Return the line that contains "Nb0.5Ti0.5 (at 3000" plus every line after it to the end of the entries below, exactly as given, and stop there.

(Records from a dataset)
════════════════════
CdSnSCl2 has a 2.87 eV band gap. Rb2SnBr3Cl3 is a wide-gap material whose band gap is 3.14 eV. The conduction band of Ce3Cl(SiS4)2 lies 2.77 eV above its valence band. The band gap of La3Se4Cl is around 1.75 eV.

Measured properties

## La
Measured results
Vickers hardness: 28 kgf/mm²

## MgO ((100) face, microhardness, 500 g load)
Measured results
Vickers hardness: 910 kgf/mm²

## Mo2B (tetragonal, 0.1 kgf load)
Measured results
Vickers hardness: 1660 kgf/mm²

## Bi
Measured results
Vickers hardness: 7 kgf/mm²

## Au0.481Ag0.349Pd0.170 (polycrystal, annealed, composition converted from wt%)
Measured results
Vickers hardness: 130 kgf/mm²

## Ag0.885Mn0.115
Measured results
Vickers hardness: 40 kgf/mm²

## CuAs2 (P21/c, paxite, 25 g load)
Measured results
Vickers hardness: 146 kgf/mm²

## Sm
Measured results
Vickers hardness: 39 kgf/mm²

Reported measurements

## ThRh3 (Pm-3m, polycrystal, AuCu3 type, residual resistivity subtracted; about 2% off stoichiometry, Rh-poor, 300 K)
Measured results
resistivity: 33.1 μΩ cm

## Mg
Measured results
resistivity: 4.4444 μΩ cm

## Pt (annealed at 1000 C, 298 K)
Measured results
resistivity: 10.8 μΩ cm

## Be (polycrystal, commercially pure grade, up to 1.5% BeO)
Measured results
resistivity: 4.2 μΩ cm

## Rh (293 K)
Measured results
resistivity: 4.74 μΩ cm

## Pt (600 K)
Measured results
resistivity: 21.9 μΩ cm

## Na (Im-3m, bcc)
Measured results
resistivity: 4.76 μΩ cm

## Ni0.81Fe0.19 (permalloy, nominal composition)
Measured results
resistivity: 20 μΩ cm

## Dy (hexagonal, 298 K)
Measured results
resistivity: 92.6 μΩ cm

## Cr2AlC (211 MAX phase, 300 K)
Measured results
resistivity: 74 μΩ cm

## NbSi2 (film, lowest reported thin-film value, 295 K)
Measured results
resistivity: 50 μΩ cm

## Ta0.6W0.4 (polycrystal, powder metallurgy, read from smoothed curve)
Measured results
resistivity: 31 μΩ cm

The bandgap of SrTiN2 is around 1.63 eV.

SrY2S4 is a wide-gap material. Its bandgap is 3.1 eV.

What is the bandgap of Ba0.42Sr0.58Si2? It is 1.17 eV.

Take the bandgap of SrP2 to be 1.3 eV.

SrGeOSe2 is a wide-gap material whose bandgap is around 3.16 eV.

SrCr2As2 is a metal, with no bandgap.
Measured properties

compound	value (experimental) [%]
Fe2P (P-62m): Approximate relative rise of the ferromagnetic Curie temperature of hexagonal Fe2P (about 217 K when pure) when 10% of the P atoms are replaced by As; positive means a higher Curie temperature	60
Te2Mo (P21/m): Lower bound on the decrease in the c (layer-stacking) lattice constant (13.8605 A at ambient) of monoclinic 1T'-MoTe2 from ambient pressure to 30.5 GPa (positive = contraction; the pressure medium freezes above about 10 GPa)	12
Laboratory data

| formula | bond length [Å], experimental |
|---|---|
| TcP4 (Pbca, average, P atoms with three P neighbours, for P-P) | 2.197 |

Bandgap
- Ba3Ge2O4Te3: 2.08 eV
- K2Cd2Te3: 1.93 eV
- AgTlTe2: 0.6 eV
- Te2Pd: 0 eV
- Bi3Te: 0 eV
- PbTe0.6Se0.35S0.05: 0.31 eV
Laboratory data

Al2O3 (film, at 550 nm, wavelength approximate) by measurement -> refractive index 1.63
Sr(OH)2(H2O)8 (P4/mcc, at 589 nm, along c) by measurement -> refractive index 1.4758
CaTiO3 (at 589 nm, orthorhombic perovskite, single listed value) by measurement -> refractive index 2.38
CaZrSi2O7 (C2, at 589 nm, gittinsite, middle principal value) by measurement -> refractive index 1.736
KAl2(AlSi3O10)(OH)2 (at 691.4 nm, muscovite, fast ray, 48.68 um thick sheet) by measurement -> refractive index 1.591
Si (terahertz range, high-resistivity intrinsic wafer) by measurement -> refractive index 3.4
YAlO3 (at 370 nm, Ce-doped) by measurement -> refractive index 1.95
Fe3Al2Si3O12 (at 589 nm, almandite) by measurement -> refractive index 1.83
Si (below the gap) by measurement -> refractive index 3.44
ZnS (at 3000 nm) by measurement -> refractive index 2.257
Al2O3 (visible light, approximate average value) by measurement -> refractive index 1.7
NiSO4(H2O)6 (at 589 nm, tetragonal, along c) by measurement -> refractive index 1.487
Al3(OH)3(PO4)2(H2O)5 (Pnma, at 589 nm, wavellite, natural, Trenice, greatest principal value) by measurement -> refractive index 1.545
CaSO4 (P6222, at 589 nm, γ (soluble anhydrite), hexagonal, may retain under 0.05 H2O, along c) by measurement -> refractive index 1.548
LiF (at 420 nm) by measurement -> refractive index 1.3978
BeAl2O4 (chrysoberyl, single value for birefringent gem) by measurement -> refractive index 1.75
PuF4 (at 589 nm, ZrF4 type, greatest principal value) by measurement -> refractive index 1.629
MgKH(CO3)2(H2O)4 (at 589 nm, triclinic, greatest principal value) by measurement -> refractive index 1.542
Nb0.5Ti0.5 (at 3000 nm, non-annealed) by measurement -> refractive index 5.9
Tl2Mn(SO4)2(H2O)6 (P21/c, at 670.8 nm, schönite type, greatest principal value, 298 K) by measurement -> refractive index 1.6041
K2Mg(SO4)2(H2O)6 (at 434 nm, middle principal value) by measurement -> refractive index 1.472
CaHPO4 (at 589 nm, monetite, single listed index) by measurement -> refractive index 1.614
CaF2 (polycrystal, at 5000 nm, fluorite) by measurement -> refractive index 1.4
Bi12SiO20 (at 633 nm, sillenite) by measurement -> refractive index 2.54
Tb2O3 (at 589 nm, only one index listed) by measurement -> refractive index 1.964
Pb3Mn(AsO3)2(AsO2(OH)) (Pc, at 589 nm, trigonite, middle principal value) by measurement -> refractive index 2.1
MnSiO3 (at 589 nm, rhodonite, natural iron-poor mineral, least principal value) by measurement -> refractive index 1.726
Ba5(AsO4)3Cl (at 589 nm, along c) by measurement -> refractive index 1.884
CuSO4(H2O)5 (at 589 nm, middle principal value) by measurement -> refractive index 1.5368
ZnF2 (at 589 nm, along c) by measurement -> refractive index 1.525
As2S3 (amorphous, at 2200 nm) by measurement -> refractive index 2.38
NaCa2Mg5Si7AlO22F2 (at 589 nm, fluor-edenite, monoclinic amphibole, middle principal value) by measurement -> refractive index 1.617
════════════════════
ANSWER SECTION:
Nb0.5Ti0.5 (at 3000 nm, non-annealed) by measurement -> refractive index 5.9
Tl2Mn(SO4)2(H2O)6 (P21/c, at 670.8 nm, schönite type, greatest principal value, 298 K) by measurement -> refractive index 1.6041
K2Mg(SO4)2(H2O)6 (at 434 nm, middle principal value) by measurement -> refractive index 1.472
CaHPO4 (at 589 nm, monetite, single listed index) by measurement -> refractive index 1.614
CaF2 (polycrystal, at 5000 nm, fluorite) by measurement -> refractive index 1.4
Bi12SiO20 (at 633 nm, sillenite) by measurement -> refractive index 2.54
Tb2O3 (at 589 nm, only one index listed) by measurement -> refractive index 1.964
Pb3Mn(AsO3)2(AsO2(OH)) (Pc, at 589 nm, trigonite, middle principal value) by measurement -> refractive index 2.1
MnSiO3 (at 589 nm, rhodonite, natural iron-poor mineral, least principal value) by measurement -> refractive index 1.726
Ba5(AsO4)3Cl (at 589 nm, along c) by measurement -> refractive index 1.884
CuSO4(H2O)5 (at 589 nm, middle principal value) by measurement -> refractive index 1.5368
ZnF2 (at 589 nm, along c) by measurement -> refractive index 1.525
As2S3 (amorphous, at 2200 nm) by measurement -> refractive index 2.38
NaCa2Mg5Si7AlO22F2 (at 589 nm, fluor-edenite, monoclinic amphibole, middle principal value) by measurement -> refractive index 1.617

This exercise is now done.